Brandon Pratt probably shouldn't give up his career with the California Highway Patrol to join the rodeo.
Pratt was trying to shoo an escaped cow off a rural Northern California highway when it "took offense," according to Bruce Thuelchassaigne, a spokesperson for CHP's Susanville office.
The roughly 2,000-pound bovine chased Pratt and quickly caught up with him, dealing him a "glancing blow" near his right shoulder, Thuelchassaigne said.
"The cow was pretty mad," he said. "It put its head down and went to throw him up in the air."
Dashcam footage of the Dec. 23 encounter shows the enormous animal running through a field and charging Pratt as he tries to flee.
Afterward, Pratt runs to the front of his patrol car and checks to see whether his assailant is still in pursuit. With no cow in sight, he heaves a sigh of relief.
It's hard to make out details in the grainy footage, but Thuelchassaigne said the cow's feet leave the ground as the animal lifts Pratt into the air.
Pratt wasn't seriously injured, which his colleagues think may be thanks to the bulletproof vest he was wearing.

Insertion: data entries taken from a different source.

Neural-network predictions for materials that may not exist (not simulated directly)

crystal  symmetry  system  functional  remark  result
bcc tantalum metal  -  dilute Rh solute  ML-DFT-r2SCAN  -  dissolution energy from the elemental solute -1.49 eV
V2ScSi4  I4/mmm, No. 139  (101)-oriented surface  ML-BEEF-vdW, on RPBE's structures  -  adsorption energy ΔE_H calculated with the BEEF-vdW functional -0.43 eV
amorphous Ga46Ag28Fe26 oxide  -  -  ML-r2SCAN+rVV10  a learned potential made the glass  volumetric mass density 5.83 g/cc
Pt2Au4Al  I4/mmm  -  ML-DFT-r2SCAN  -  E_f -0.29 eV atom⁻¹
Ag2AlAsSe4  I-4  -  ML-DFT-r2SCAN  -  ε∞ (r2SCAN) 9.2
monoclinic cerium orthoniobate  -  -  ML-r2SCAN+U  -  hole effective mass 26.9 mₑ
C10H7BrN2O2  P-1, No. 2  -  ML-DFT-HSE06  -  estimated Eg 3.17 eV
Zr2FePd3Si4  P-4m2  -  ML-DFT-r2SCAN  -  E_f -0.70 eV atom⁻¹
Lu2Co12P7  P-6  -  ML-DFT-r2SCAN  -  estimated Eg 0.00 eV
dibarium germanate  Pnma, No. 62  migration of the barium vacancy, ion charge: 2, path: the easiest  ML-r2SCAN on a learned potential's paths  -  activation energy for migration 1.40 eV
a-S0.28As0.22Se0.21Ga0.16Ge0.13  -  -  ML-r2SCAN+D3  a learned potential made the glass  formation energy E_f -0.29 eV atom⁻¹
TiSc4As5  I4/m, No. 87  -  ML-DFT-r2SCAN  -  K0 98 GPa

| crystal | symmetry | method | spectral reflectance R(λ) at 650 nm [%] |
|---|---|---|---|
| FeGa2Ir2Ni6Y12 | I-4m2 | ML-r2SCAN | 51.6 |
| Bi15La2Nb4Pr3Ta6 | C2/c | ML-r2SCAN+rVV10 | 50.8 |
| Au2Ca3EuPd2 | P-3 | ML-r2SCAN | 56.5 |
| Pr3SbTe2 | Immm | ML-r2SCAN | 20.8 |
| Mn20Nb8Ta3Ti9 | C2 | ML-r2SCAN | 59.8 |
| Al2MgY3 | Fm-3m | ML-r2SCAN | 59.8 |
| CCrGaTi | P42mc | ML-r2SCAN | 51.4 |
| As2CaPd2Y | C222 | ML-r2SCAN | 40.1 |
| Al3Ni5 | Cmmm | ML-r2SCAN | 63.6 |
| Nb5Ta2 | C2/m | ML-r2SCAN | 53.6 |
| Ag6MgSr | C2/m | ML-r2SCAN | 82.0 |
| GaIn2Ti9 | P4/mmm | ML-r2SCAN | 57.9 |
| Ag6As5Ba2 | Pmm2 | ML-r2SCAN | 39.2 |
| CuHf5Ni2 | I4/mcm | ML-r2SCAN | 62.5 |
| CaGaZr2 | Cmcm | ML-r2SCAN | 55.6 |
| CsScBi9As3Pt13 | Fm-3m | ML-r2SCAN | 58.0 |
| B2Co23GdGe7 | P3 | ML-r2SCAN | 57.6 |
| Cs2Ir4PdSi3 | Pmm2 | ML-r2SCAN | 43.0 |
| CrMnPd6 | P4/mmm | ML-r2SCAN | 62.8 |
| Ga5Y4 | P63/mcm | ML-r2SCAN | 58.1 |
| RbMgSn2B2Ir4 | Pmc21 | ML-r2SCAN | 42.8 |
| Au7Ir2Zn2 | C2/m | ML-r2SCAN | 62.9 |
| Au4Mg4Ta3 | P-3m1 | ML-r2SCAN | 61.7 |
| Al6Au2Zn | C2/m | ML-r2SCAN | 71.9 |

A fitted model's guesses for real and hypothetical materials (not first-principles results)

ML-r2SCAN+rVV10 run on monoclinic C4H10Cl2N6O4Mg (space group P21/c) finished: energy difference between the first and second conduction bands = 0.01 eV
ML-r2SCAN+rVV10 run on Rb2PaOCl5 (space group I4mm) finished: energy difference between the first and second conduction bands = 0.11 eV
CeTi₃Si₃PbO₁₆(110) surface (space group #15) | an ML model of the study of adsorption in HSE06+D4 (starting from r2SCAN's structures) | adsorption energy of NH3 by HSE06+D4 -1.7 eV
VMo₁₂Si₂₃ (vanadium molybdenum silicide) (space group #1), (101̄) surface | ML-RPBE | adsorption energy of OH by RPBE -0.6 eV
# ML estimates for real and hypothetical materials (not calculations)

Mg2FeSb3O11 (space group P-1) | ML-r2SCAN+U | density 5.68 g cm⁻³
YMgAlSiO6 (space group Ibca) | ML-r2SCAN | hole DOS mass mdh 6.2 m₀
tetragonal Bi2Mn3Ti2Ca2P6O28 (space group I-4) | ML-r2SCAN+U | B 104 GPa
monoclinic Mg2Sr4N3 (space group C2/c) | ML-r2SCAN+rVV10 | universal elastic anisotropy index 2.01
triclinic PtSi3P2 (space group P1) | ML-r2SCAN | C12 81 GPa
monoclinic CaTlBrF2 (space group P2_1/m) | ML-r2SCAN | r2SCAN band gap without spin-orbit coupling 4.18 eV
orthorhombic PtMgO3 (space group Ccc2) | ML-r2SCAN+U | electron m* (∥ c) 1.51 m₀
tetragonal ZnV2Hf2Sr3O13 (space group I4_1/a) | ML-r2SCAN + spin-orbit coupling | band gap Eg including spin-orbit coupling (r2SCAN) 3.00 eV
SrV2O6 (space group P-1) | ML-r2SCAN | C44 37.1 GPa
trigonal Ca2Al2GeBi2O12 (space group P3_121) | ML-r2SCAN | refractive index n 1.96
triclinic In4Sr6Te3S9 (space group P1) | ML-r2SCAN+rVV10 shifted to the HSE06 gap | refractive index n in the crystallographic c direction at λ = 589 nm 2.56
rhombohedral NbNaBaSO7 (space group R-3c) | ML-r2SCAN | C13 39 GPa
tetragonal Cu2Pt2Ni2MnTi (space group P-4m2) | ML-r2SCAN | imaginary part of the interband dielectric function at 5 eV 6.97
hexagonal CdRbSb (space group P6_3/mmc) | ML-r2SCAN+rVV10 | universal elastic anisotropy index 1.04
orthorhombic CuHo2KSe4 (space group Cmcm) | ML-r2SCAN+rVV10 | shear wave velocity 2.20 km s⁻¹
CaSn3F12 (space group Pbam) | ML-r2SCAN | glass limit of κ_lat 0.651 W/mK
monoclinic ReLi5O6 (space group C2/m), point defect W_Re, in the growth limit that most favours this defect | ML-r2SCAN with HSE06 band edges (remark: further charges may be stable) | defect formation energy at the valence band maximum (q = -1) 2.31 eV
orthorhombic Sn3GeO8 (space group Immm), point defect F_O, in the growth limit that most favours this defect | ML-r2SCAN with HSE06 band edges (remark: further charges may be stable) | defect formation energy at the valence band maximum (q = 0) 0.40 eV
hexagonal Ga3CuRh2Mg3 (space group P-62m) | ML-r2SCAN | imaginary part of the interband dielectric function at 2 eV 12.8
tetragonal Ga2Co2Ta3 (space group I4/mmm) | ML-r2SCAN | volume-specific absorption cross-section σ_abs/V of a small sphere in H₂O (400–700 nm) 10.7 μm²/μm³
AgMg(110) coating on SrO-terminated SrTiO3(001) | ML-r2SCAN+rVV10 (remark: this method failed a lab check) | contact angle θ 102 °
orthorhombic ThScAgS4 (space group Imma), for T = 300 K | ML-r2SCAN | c-axis lattice thermal conductivity 2.10 W/mK
monoclinic Ga6Sc4Tm2O15F6 (space group C2/c) | ML-r2SCAN | vibrational Helmholtz free energy at 50 K 65.9 meV atom⁻¹
orthorhombic Zr3SiSbS (space group Cmmm) | ML-r2SCAN | total DOS at the Fermi energy 0.399 per eV per atom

Cattle and other large animals frequently break out of fences in the rural area around Susanville and pose a hazard to drivers, the CHP station said in a Facebook post.
Thuelchassaigne said the office easily fields four or five calls a week. Cattle ranching is one of the main industries in northeastern Lassen County, where Susanville is located.
"Most times, the cows behave and go back through the fence, but every once in a while, you get one that has attitude," Thuelchassaigne said.
Weighing 1,000 to 2,000 pounds each, the animals can cause significant damage to a car — or a person.
"You definitely don't want to get run over by a cow," he said.